When United sacked Jose Mourinho, they paid him and his staff a 19.6 million pounds severance package; 15 million of that went to Mourinho. United apparently learned from that financial misstep and capped any severance package in Solskjaer’s contract extension to 7 million pounds. Nonetheless, 7 million pounds (not include any assistant coach severance) is a significant amount of money to pay a manager whose best accomplishments during his tenure were a second-place finish in the Premier League and a Europa League Final loss. The Solskjaer story at United is a long way to ask and answer a question: Why do clubs sign contracts with managers who, other than on one or two occasions, are average, and why are clubs willing to agree to such large severance packages in the contracts? The answer to these complex scenarios is actually quite simple: fear.
Managers can play a decisive role in a match and a season. The tactical adjustments, timing of substitutions, and other slight changes can be the difference between walking away with one point or three, or rescuing a point that is otherwise undeserved. This ability to capture or rescue points, along with the ability to manage complex personalities of international superstars, is why managers are so highly compensated. It is also why teams are afraid to lose a potentially good manager.

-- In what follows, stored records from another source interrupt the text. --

Zn -2.188 -1.068 9.694
Cd -5.859 -7.86 9.819
S -11.771 -1.934 10.16
S -11.765 -8.892 10.266
S -5.884 -5.438 10.298
S -15.515 -9.102 10.464
S -7.996 -9.09 10.453
S -13.834 -5.694 10.463
S -9.69 -5.701 10.463
S -7.917 -2.369 10.496
S -3.833 -2.374 10.5

One interstitial Zn atom (Cd12S36Zn25, charge +1, atomic moments summing to 0.6 μB), relaxed in r2SCAN:
73
Lattice="-11.7706 0 0 -5.8853 -10.1992 0 0 0 12.7923" pbc="T T T"
Zn -15.637 -9.087 0.03
Zn -7.908 -9.081 0.033
Cd -11.782 -9.012 0.011
Zn -13.784 -5.688 0.011
Zn -9.764 -5.694 0.012
Cd -5.899 -5.615 0.038
Zn -7.88 -2.288 0.016
Zn -3.897 -2.293 0.015
Cd -11.782 -2.225 0.056
S -5.882 -8.09 0.65
S -11.769 -4.695 0.644
S -5.883 -1.275 0.656
S -9.689 -7.852 0.878
S -13.861 -7.844 0.877
S -3.793 -4.455 0.866
S -7.989 -4.447 0.869
S -9.671 -1.06 0.859
S -2.11 -1.052 0.861
Cd -5.869 -7.963 3.191
Zn -13.754 -7.892 3.205
Zn -9.773 -7.896 3.208
Cd -11.755 -4.604 3.174
Zn -7.89 -4.506 3.199
Zn -3.867 -4.51 3.196
Cd -5.87 -1.162 3.19
Zn -9.746 -1.107 3.192
Zn -2.009 -1.104 3.194
S -5.883 -5.503 3.842
S -11.767 -2.119 3.797
S -11.768 -8.91 3.863
S -15.552 -9.14 4.034
S -7.971 -9.134 4.033
S -7.966 -2.335 4.047
S -3.788 -2.342 4.047
S -13.855 -5.732 4.068
S -9.67 -5.738 4.071
Zn -15.601 -9.048 6.335
Zn -7.945 -9.048 6.334
Cd -11.785 -2.38 6.273
Cd -11.782 -9.023 6.391
Zn -13.787 -5.703 6.396
Zn -9.766 -5.707 6.398
Cd -5.899 -5.551 6.367
Zn -7.841 -2.327 6.356
Zn -3.933 -2.331 6.356
S -5.882 -8.058 7.024
S -11.771 -4.741 7.088
S -5.883 -1.286 7.062
S -9.7 -1.065 7.241
S -2.073 -1.059 7.244
S -13.859 -7.857 7.269
S -9.689 -7.866 7.27
S -7.997 -4.451 7.269
S -3.79 -4.458 7.265
Zn -11.769 -0.098 8.232
Zn -13.746 -7.892 9.608
Zn -9.78 -7.897 9.609
Cd -11.755 -4.595 9.633
Zn -7.89 -4.515 9.604
Zn -3.867 -4.52 9.601
Cd -5.868 -1.157 9.606
Cd -5.871 -7.916 9.709
Zn -9.693 -1.119 9.682
Zn -2.059 -1.119 9.687
S -11.768 -8.909 10.259
S -5.883 -5.483 10.275
S -11.766 -2.125 10.276
S -15.512 -9.132 10.484
S -8.013 -9.128 10.487
S -13.86 -5.737 10.464
S -9.663 -5.743 10.465
S -7.941 -2.353 10.466
S -3.809 -2.362 10.465

S in place of one Cd atom (Cd11S37Zn24, charge +2), relaxed in r2SCAN:
72
Lattice="-11.7706 0 0 -5.8853 -10.1992 0 0 0 12.7923" pbc="T T T"
Zn -15.444 -9.164 0.014
Zn -8.131 -9.174 0.008
S -5.883 -1.288 0.648
S -11.758 -4.672 0.67
S -8.01 -4.431 0.836
S -3.745 -4.427 0.825
S -13.834 -7.805 0.872
S -9.721 -7.817 0.877
S -9.685 -1.068 0.879
S -2.079 -1.067 0.87
S -5.843 -7.918 1.049
S -5.847 -7.751 3.095
Zn -8.076 -4.475 3.128
Zn -3.667 -4.494 3.119
Zn -13.719 -7.904 3.2
Zn -9.819 -7.943 3.21
Cd -11.734 -4.56 3.214
Cd -5.871 -1.191 3.182
Zn -9.785 -1.127 3.211
Zn -2.016 -1.134 3.212
S -5.825 -5.752 3.676
S -11.79 -8.958 3.892
S -11.781 -2.106 3.873
S -15.49 -9.14 4.048
S -8.096 -9.196 4.072
S -13.813 -5.762 4.076
S -9.678 -5.787 4.073
S -7.963 -2.374 4.057
S -3.818 -2.407 4.058
Zn -15.647 -9.103 6.401
Zn -7.943 -9.122 6.394
Cd -11.788 -9.032 6.443
Zn -13.765 -5.7 6.424
Zn -9.779 -5.703 6.42
Zn -7.89 -2.301 6.411
Zn -3.903 -2.31 6.41
Cd -11.788 -2.219 6.424
Cd -5.898 -5.715 6.473
S -5.902 -8.156 7.035
S -11.767 -4.686 7.046
S -5.892 -1.301 7.044
S -7.959 -4.481 7.226
S -3.821 -4.494 7.226
S -13.886 -7.862 7.268
S -9.685 -7.864 7.274
S -9.673 -1.064 7.255
S -2.12 -1.073 7.267
Cd -5.876 -7.978 9.571
Zn -13.774 -7.904 9.606
Zn -9.763 -7.91 9.606
Cd -11.749 -4.564 9.58
Zn -7.878 -4.505 9.58
Zn -3.872 -4.513 9.578
Cd -5.87 -1.174 9.579
Zn -9.764 -1.096 9.603
Zn -1.997 -1.1 9.606
S -11.774 -8.914 10.246
S -11.767 -2.102 10.235
S -5.88 -5.531 10.264
S -13.851 -5.732 10.427
S -9.664 -5.74 10.428
S -7.973 -2.336 10.429
S -3.786 -2.347 10.431
S -15.584 -9.124 10.51
S -7.951 -9.121 10.512
Zn -13.733 -5.663 12.735
Zn -9.794 -5.674 12.736
Zn -7.888 -2.26 12.748
Zn -3.884 -2.254 12.749
Cd -11.786 -9.032 12.773
Cd -5.879 -5.443 12.77
Cd -11.773 -2.23 12.754

S in place of one Cd atom (Cd11S37Zn24, charge +1, atomic moments summing to 0.7 μB), relaxed in r2SCAN:
72
Lattice="-11.7706 0 0 -5.8853 -10.1992 0 0 0 12.7923" pbc="T T T"
Zn -7.99 -9.091 0.046
Cd -11.782 -9.026 0.011
Cd -11.776 -2.228 0.001
Zn -15.568 -9.076 0.078
S -11.765 -4.682 0.672
S -5.881 -1.286 0.665
S -5.882 -7.874 0.846
S -8.028 -4.419 0.83
S -3.741 -4.423 0.827
S -13.84 -7.809 0.885
S -9.704 -7.825 0.88
S -9.695 -1.036 0.878
S -2.075 -1.038 0.875
S -6.007 -7.596 2.941
Zn -7.993 -4.504 3.143
Zn -3.711 -4.509 3.139
Zn -13.768 -7.956 3.222
Zn -9.768 -7.979 3.219
Cd -11.722 -4.614 3.221
Cd -5.876 -1.183 3.209
Zn -2.005 -1.164 3.222
Zn -9.776 -1.137 3.218
S -5.843 -5.605 3.62
S -11.779 -8.942 3.885
S -11.772 -2.157 3.871
S -8.091 -9.267 4.106
S -15.482 -9.215 4.095
S -13.825 -5.786 4.068
S -9.645 -5.809 4.069
S -7.962 -2.39 4.064
S -3.819 -2.412 4.065
Zn -15.635 -9.125 6.395
Zn -7.939 -9.144 6.397
Cd -11.787 -9.033 6.43
Zn -13.762 -5.714 6.41
Zn -9.771 -5.725 6.41
Cd -5.89 -5.727 6.424
Zn -7.891 -2.303 6.41
Zn -3.894 -2.312 6.411
Cd -11.783 -2.234 6.415
S -5.897 -8.154 7.029
S -11.761 -4.706 7.054
S -5.887 -1.304 7.055
S -7.951 -4.492 7.21
S -3.82 -4.504 7.211
S -13.88 -7.867 7.282
S -9.682 -7.879 7.285
S -9.677 -1.082 7.275
S -2.107 -1.093 7.281
Cd -5.87 -7.981 9.56
Zn -13.782 -7.913 9.615
Zn -9.755 -7.918 9.615
Cd -11.748 -4.567 9.59
Zn -7.885 -4.499 9.557
Zn -3.866 -4.499 9.559
Cd -5.872 -1.165 9.592
Zn -9.767 -1.095 9.613
Zn -1.987 -1.101 9.613
S -5.879 -5.513 10.219
S -11.773 -8.909 10.269
S -11.765 -2.108 10.264
S -13.857 -5.732 10.422
S -9.659 -5.743 10.429
S -7.973 -2.335 10.442
S -3.784 -2.339 10.443
S -15.589 -9.126 10.534
S -7.94 -9.124 10.515
Zn -13.743 -5.675 12.739
Zn -9.796 -5.683 12.748
Cd -5.89 -5.379 12.72
Zn -7.902 -2.241 12.773
Zn -3.869 -2.243 12.772

S in place of one Zn atom (Cd12S37Zn23, charge +2), relaxed in r2SCAN:
72
Lattice="-11.7706 0 0 -5.8853 -10.1992 0 0 0 12.7923" pbc="T T T"
Cd -11.708 -8.998 0.035
Zn -13.74 -5.625 0
S -5.712 -8.259 0.57
S -11.723 -4.709 0.701
S -5.9 -1.263 0.677
S -9.573 -7.834 0.871
S -7.99 -4.434 0.862
S -3.771 -4.449 0.88
S -9.772 -1.127 0.853
S -2.114 -1.086 0.87
S -13.702 -7.726 0.96
Zn -9.734 -7.897 3.219
Zn -7.899 -4.503 3.213
Zn -3.861 -4.496 3.221
Cd -5.862 -1.167 3.23
Zn -2.003 -1.12 3.217
Zn -13.692 -7.86 3.285
Cd -11.748 -4.583 3.253
Zn -9.774 -1.118 3.284
Cd -5.82 -7.984 3.431
S -5.881 -5.512 3.807
S -11.724 -8.909 3.876
S -11.772 -2.108 3.858
S -7.949 -9.147 4.044
S -15.483 -9.154 4.065
S -13.862 -5.713 4.099
S -9.655 -5.747 4.071
S -7.97 -2.336 4.053
S -3.784 -2.342 4.072
Zn -15.641 -9.096 6.419
Zn -7.908 -9.093 6.4
Cd -11.786 -9.016 6.42
Zn -13.794 -5.685 6.432
Zn -9.774 -5.692 6.408
Cd -5.907 -5.59 6.376
Zn -7.899 -2.282 6.407
Zn -3.905 -2.294 6.407
Cd -11.799 -2.237 6.41
S -5.883 -8.076 7.005
S -5.899 -1.279 7.047
S -11.777 -4.696 7.051
S -7.99 -4.446 7.247
S -2.111 -1.056 7.231
S -13.881 -7.855 7.302
S -9.684 -7.858 7.251
S -3.814 -4.459 7.264
S -9.698 -1.057 7.265
Cd -5.984 -7.92 9.516
Zn -2.033 -1.133 9.544
Zn -13.711 -7.853 9.617
Zn -9.805 -7.9 9.569
Cd -11.767 -4.593 9.575
Zn -7.906 -4.5 9.571
Zn -3.891 -4.496 9.585
Zn -9.801 -1.212 9.575
Cd -5.871 -1.168 9.57
S -11.811 -2.126 10.241
S -11.783 -8.918 10.29
S -5.903 -5.509 10.255
S -8.002 -9.156 10.405
S -15.65 -9.146 10.409
S -9.677 -5.747 10.432
S -7.977 -2.33 10.443
S -13.879 -5.719 10.475
S -3.805 -2.344 10.463
Zn -8.053 -9.237 12.679
Zn -9.75 -5.689 12.745
Cd -11.889 -2.32 12.745
S -15.738 -9.117 12.761
Cd -5.866 -5.435 12.752
Zn -7.851 -2.282 12.75
Zn -3.925 -2.292 12.79

Cd in place of one S atom (Cd13S35Zn24, charge +2), relaxed in r2SCAN:
72
Lattice="-11.7706 0 0 -5.8853 -10.1992 0 0 0 12.7923" pbc="T T T"
Cd -11.786 -9.02 0.022
Zn -7.88 -2.299 0.004
Zn -3.878 -2.299 0.009
Cd -5.898 -8.116 0.71
S -11.771 -4.696 0.675
S -5.876 -1.289 0.666
S -13.865 -7.815 0.879
S -9.699 -7.821 0.877
S -8.034 -4.456 0.885
S -3.75 -4.459 0.881
S -9.691 -1.084 0.873
S -2.06 -1.07 0.864
Zn -13.736 -7.895 3.235
Zn -9.792 -7.896 3.232
Cd -11.759 -4.577 3.225
Zn -7.911 -4.497 3.227
Zn -3.851 -4.494 3.231
Cd -5.869 -1.189 3.215
Zn -9.76 -1.136 3.225
Zn -1.991 -1.128 3.222
Cd -5.869 -7.932 3.752
S -11.766 -2.112 3.847
S -11.767 -8.931 3.855
S -5.884 -5.459 3.863
S -15.513 -9.167 4.057
S -8.011 -9.155 4.056
S -13.859 -5.741 4.065
S -9.673 -5.747 4.066
S -7.968 -2.336 4.067
S -3.78 -2.338 4.067
Zn -15.628 -9.103 6.426
Zn -7.919 -9.103 6.424
Cd -11.787 -9.037 6.401
Zn -13.775 -5.689 6.406
Zn -9.783 -5.692 6.406
Cd -5.904 -5.562 6.447
Zn -7.889 -2.282 6.406
Zn -3.891 -2.287 6.408
Cd -11.783 -2.231 6.395
S -5.885 -8.073 7.02
S -11.775 -4.687 7.044
S -5.885 -1.291 7.058
S -9.692 -7.861 7.245
S -9.686 -1.063 7.245
S -2.095 -1.06 7.249
S -13.863 -7.853 7.253
S -3.786 -4.454 7.255
S -8.006 -4.444 7.259
Cd -5.875 -7.965 9.562
Zn -13.733 -7.899 9.567
Zn -9.803 -7.899 9.56
Cd -11.76 -4.58 9.57
Zn -7.908 -4.493 9.578
Zn -3.856 -4.495 9.575
Zn -9.765 -1.154 9.562
Cd -5.869 -1.18 9.587
Zn -1.998 -1.153 9.566
S -5.886 -5.514 10.234
S -11.769 -2.12 10.238
S -11.772 -8.924 10.282
S -15.554 -9.157 10.42
S -7.985 -9.15 10.414
S -9.673 -5.75 10.43
S -13.86 -5.745 10.431
S -7.971 -2.337 10.469
S -3.786 -2.347 10.474
Zn -15.2 -9.31 12.647
Zn -8.338 -9.292 12.644
Zn -13.748 -5.667 12.732
Zn -9.799 -5.669 12.732
Cd -5.892 -5.225 12.702
Cd -11.767 -2.271 12.745

Cd in place of one S atom (Cd13S35Zn24, charge +4), relaxed in r2SCAN:
72
Lattice="-11.7706 0 0 -5.8853 -10.1992 0 0 0 12.7923" pbc="T T T"
S -11.77 -4.728 0.647
S -5.888 -1.233 0.634
S -13.899 -7.81 0.848
S -9.647 -7.814 0.83
S -8.069 -4.403 0.867
S -3.733 -4.424 0.866
S -9.825 -1 0.885
S -1.988 -1.025 0.872
Cd -5.896 -10.047 2.285
Zn -13.74 -7.909 3.182
Zn -9.783 -7.913 3.158
Cd -11.76 -4.666 3.181
Zn -7.925 -4.538 3.193
Zn -3.852 -4.541 3.198
Cd -5.869 -1.141 3.171
Zn -9.613 -1.281 3.329
Zn -2.144 -1.296 3.342
S -11.762 -8.914 3.831
S -11.766 -2.15 3.838
S -5.895 -5.373 3.907
S -15.565 -9.205 3.998
S -7.929 -9.189 3.961
S -13.875 -5.771 4.026
S -9.66 -5.785 4.023
S -7.868 -2.402 4.088
S -3.89 -2.409 4.102
Cd -5.845 -7.741 4.264
Cd -11.78 -9.039 6.384
Zn -13.783 -5.696 6.357
Zn -9.773 -5.696 6.355
Cd -11.783 -2.263 6.446
Zn -7.867 -2.276 6.43
Zn -3.918 -2.289 6.447
Zn -15.622 -9.111 6.468
Zn -7.91 -9.107 6.462
Cd -5.906 -5.401 6.528
S -5.883 -8.018 6.995
S -11.774 -4.717 6.974
S -5.888 -1.275 7.075
S -13.859 -7.851 7.206
S -9.682 -7.858 7.193
S -9.688 -1.071 7.211
S -2.096 -1.065 7.207
S -8.057 -4.417 7.276
S -3.738 -4.439 7.277
Zn -13.735 -7.887 9.525
Zn -9.791 -7.892 9.512
Cd -11.759 -4.614 9.5
Zn -9.767 -1.129 9.53
Zn -1.994 -1.13 9.53
Cd -5.867 -7.911 9.613
Zn -7.927 -4.471 9.591
Zn -3.839 -4.485 9.591
Cd -5.867 -1.151 9.595
S -11.768 -2.133 10.139
S -11.767 -8.892 10.236
S -5.891 -5.473 10.225
S -15.56 -9.142 10.361
S -7.965 -9.135 10.352
S -13.854 -5.744 10.404
S -9.674 -5.749 10.392
S -7.988 -2.301 10.455
S -3.77 -2.319 10.455
Zn -15.149 -9.298 12.546
Zn -8.402 -9.312 12.533
Cd -11.789 -2.388 12.589
Zn -13.76 -5.672 12.688
Zn -9.794 -5.674 12.674
Cd -5.904 -5.044 12.652
Zn -7.852 -2.291 12.744
Cd -11.781 -8.938 12.757
Zn -3.922 -2.298 12.751

Cd in place of one S atom (Cd13S35Zn24, charge -2), loosely relaxed in r2SCAN:
72
Lattice="-11.7706 0 0 -5.8853 -10.1992 0 0 0 12.7923" pbc="T T T"
Zn -13.817 -5.649 0.006
Zn -9.853 -5.606 0.004
Cd -11.701 -1.865 0.02
Cd -6.101 -6.219 0.46
S -11.835 -4.506 0.565
S -5.794 -1.291 0.618
Cd -5.861 -8.977 0.774
S -13.889 -7.85 0.849
S -9.794 -7.796 0.844
S -3.902 -4.527 0.839
S -2.202 -0.916 0.835
S -7.98 -4.546 0.893
S -9.348 -1.348 0.914
Cd -5.779 -7.647 3.071
Cd -11.759 -4.481 3.099
Zn -13.784 -7.893 3.204
Zn -9.726 -7.885 3.216
Zn -7.862 -4.451 3.218
Zn -3.881 -4.455 3.168
Cd -5.866 -1.184 3.165
Zn -9.714 -0.989 3.203
Zn -1.978 -0.937 3.196
S -11.755 -8.903 3.796
S -11.752 -2.019 3.784
S -13.829 -5.685 4.004
S -9.701 -5.678 4.006
S -3.732 -2.273 4.005
S -15.534 -9.076 4.141
S -7.913 -9.008 4.089
S -5.866 -5.285 4.094
S -7.961 -2.285 4.087
Cd -11.813 -9.031 6.332
Zn -13.769 -5.645 6.348
Zn -9.788 -5.646 6.341
Zn -3.881 -2.31 6.336
Cd -11.753 -2.187 6.323
Zn -7.806 -9.01 6.423
Zn -7.856 -2.304 6.411
Zn -15.732 -9.032 6.452
Cd -5.894 -5.757 6.608
S -11.771 -4.637 7.038
S -5.853 -1.278 7.046
S -2.093 -1.06 7.142
S -13.851 -7.808 7.207
S -9.73 -7.821 7.151
S -9.657 -1.063 7.216
S -5.882 -8.137 7.328
S -8.003 -4.46 7.266
S -3.776 -4.449 7.256
Zn -13.781 -7.875 9.531
Zn -9.898 -7.84 9.46
Zn -2.012 -1.193 9.457
Zn -9.749 -1.107 9.538
Zn -7.83 -4.563 9.607
Zn -3.932 -4.575 9.603
Cd -11.769 -4.524 9.602
Cd -5.84 -1.196 9.598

This answer, and the mini-Manchester United case study, sets forth a new question: Where will clubs go from here? A number of clubs have paid a significant amount of money to hire managers that are sub-par or average, hoping that those managers just need one more chance/job/team to prove they are elite. Almost all of these hires have failed to demonstrate that these managers (i.e. Sam Allardyce, Frank de Boer, Steve Bruce, etc.) are anything beyond average. In the ever-increasing arms race that is competitive global soccer, are managers now part of these arms races? Much like player wages since the early 1990s, are managerial wages set to increase at an exponential and alarming rate, ultimately causing financial issues and handicapping teams from signing other talent? Already afraid of losing top managerial talent, this is another fear that clubs should consider as well, but only time will tell whether this warning was heeded.